Observation of the microstructural evolution of snow under uniaxial compression using X‐ray computed microtomography

Abstract

AbstractThe relationship between snow microstructure and its mechanical properties is crucial for modeling the microstructural cause of snow avalanches. In this paper, the knowledge gap between snow microstructural evolution and overburden is bridged by combining compression tests with X‐ray computed microtomography (micro‐CT). Continuous compression tests and interrupted compression tests were performed on three types of snow (fresh low‐temperature snow, fresh high‐temperature snow, and sintered low‐temperature snow with densities ranging from 100 to 350 kg/m3) to investigate the effects of initial structure on both the stress‐displacement curve and structural changes during the compression test. Three‐dimensional micro‐CT images and scanning electron microscopy images showed that well‐connected structures of sintered snow contribute to a more rapid stress increase during deformation.
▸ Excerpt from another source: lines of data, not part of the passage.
Q: What does ML-r²SCAN give for a (100) slab of Au8Si3 (#72)?
A: The work function is 4.93 eV.

Q: What does ML-r²SCAN+D4 give for a (11-20) slab of Sn4Sb2Te7 (#166)?
A: The ionization energy is 4.59 eV.

Q: What does ML-r²SCAN give for a (001) slab of Ga4RuY2 (#129)?
A: The work function is 3.16 eV.

Q: What does ML-r²SCAN give for GaZn2Pt4Ni (#189)?
A: The plasma frequency is 4.78 eV.

Q: What does ML-r²SCAN give for Sc6ZnS5 (#12)?
A: The plasma frequency is 3.40 eV.

Q: What does ML-r²SCAN give for a (100) slab of GaSb2RhAu10 (#2)?
A: The surface energy is 0.69 J/m2.

Task: estimate the ML-r²SCAN with HSE06 band edges result for the point defect Fe_Na in Cu4Na2S3 (#12) (defect formation energy minimized over growth conditions) (remark: further charges may be stable).
Answer: formation energy with Fermi level in mid gap 1.42 eV

Q: What does ML-r²SCAN+rVV10 with HSE06 band edges give for the cubic KF (100)/cubic SrTiO3 (110) heterointerface?
A: The valence offset (film less substrate) is -2.50 eV.

Task: estimate the ML-r²SCAN with HSE06's shift result for amorphous B55Ti34P11 oxynitride with 15% N (remark: a learned potential made the glass; this method failed a lab check).
Answer: predicted Tauc gap 3.86 eV

Q: What does an ML model of the study of adsorption in HSE06+D4 (starting from r²SCAN+rVV10's structures) give for a (110) slab of BiAl2P (#122)?
A: The adsorption energy of O by HSE06+D4 is -0.38 eV.

Task: estimate the ML-r²SCAN result for a (10-14) slab of Cd4Sr2N3Cl3 (#164).
Answer: ionization energy 4.21 eV

Q: What does ML-r²SCAN+rVV10 give for W4HfTe8 (#216)?
A: The shear modulus is 38.6 GPa.

Task: estimate the ML-r²SCAN+rVV10 with HSE06 band edges result for the point defect Si_Ga in AlGa2Sb3 (#119) (remark: further charges may be stable).
Answer: transition level above valence band (+1/0) 1.14 eV

Q: What does ML-GGA-PBEsol give for a (100) slab of WDyC2 (#62)?
A: The surface energy is 2.45 J/m2.

Task: estimate the ML-HSE06 + SOC result for Si0.21875Ge0.78125/Si0.46875Ge0.53125 on Si0.5Ge0.5(001) (remark: this method failed a lab check).
Answer: electron barrier from the first layer into the second -0.14 eV

Q: What does ML-HSE give for the point defect O_Cl in C3H4BN2Cl3 (#2) (remark: further charges may be stable)?
A: The transition level above valence band (0/-1) is 1.26 eV.

Task: estimate the ML-r²SCAN result for amorphous Al0.37Si0.36La0.27O1.12N0.373 (remark: a learned potential made the glass).
Answer: formation energy -2.73 eV/atom

Q: What does ML-r²SCAN give for IrNi7S8 (#81)?
A: The shear modulus is 39.5 GPa.

Q: What does ML-r²SCAN give for the (01-18) surface of Sc4BSe3 (R-3m)?
A: The work function is 3.35 eV.

Task: estimate the ML-r²SCAN with HSE06 band edges result for interstitial H in P2O5 (Fdd2) (in the growth that favours it most) (remark: further charges may be stable).
Answer: formation energy with Fermi level in mid gap 1.16 eV

Q: What does ML-r²SCAN give for amorphous HfO0.255N1.163 (remark: a learned potential made the glass)?
A: The static dielectric constant is 26.2.

Task: estimate the ML-r²SCAN+rVV10 with HSE06 band edges result for Ba on Se's site in HgCdTeSe (R3m) (in the growth that favours it most) (remark: further charges may be stable).
Answer: formation energy with Fermi level in mid gap 2.17 eV

Task: estimate the ML-RPBE result for a (112) slab of Hf4LaN6 (#63).
Answer: adsorption energy of CO by RPBE -1.21 eV

Q: What does ML-r²SCAN give for VSnCoS3 (#11)?
A: The predicted band gap is 0.03 eV.

Q: What does ML-r²SCAN give for amorphous Ge0.62Al0.38O0.962N0.565 (remark: a learned potential made the glass)?
A: The formation energy is -1.84 eV/atom.

Task: estimate the ML-r²SCAN result for a (102) slab of Hf23Ba19RbN6 (#26).
Answer: surface energy 0.47 J/m2

Q: What does ML-r²SCAN+rVV10 with HSE06 band edges give for a cubic NdZn (100) contact on cubic CdO (100) (remark: this method failed a lab check; 4f levels left out)?
A: The electron barrier is -1.07 eV.

Task: estimate the ML-HSEsol result for K3NbZnSnS2O4 (P1).
Answer: electronic permittivity 3.66

Task: estimate the ML model of the study of adsorption in HSE06 (starting from r²SCAN+rVV10's structures) result for a (111) slab of PdFe3 (#221).
Answer: adsorption energy of CO by HSE06 -1.62 eV

Q: What does ML-r²SCAN with HSE06 band edges give for HfGa2 on top of Si (001) (remark: this method failed a lab check)?
A: The electron barrier is 0.26 eV.

Q: What does ML-r²SCAN+rVV10 give for the (100) surface of ScAs (Fm-3m)?
A: The surface energy is 0.90 J/m2.

Task: estimate the ML-r²SCAN+U result for MnBiO4 (P21/c).
Answer: predicted band gap 0.27 eV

By combining the analyses of the specific surface area, structure model index, and structure thickness, it is shown that compression tests at a fixed temperature, loading rate, and density snow metamorphism can be regarded as an accelerated pressure sintering process. However, when extremely low‐density snow (50 kg/m3) was subjected to compression testing, the same evolution of structure parameters was again found, but fracture of snowflakes was also observed. The overall process of low‐density snow deformation can be explained as a combination of fracturing and sintering but with the sintering predominating.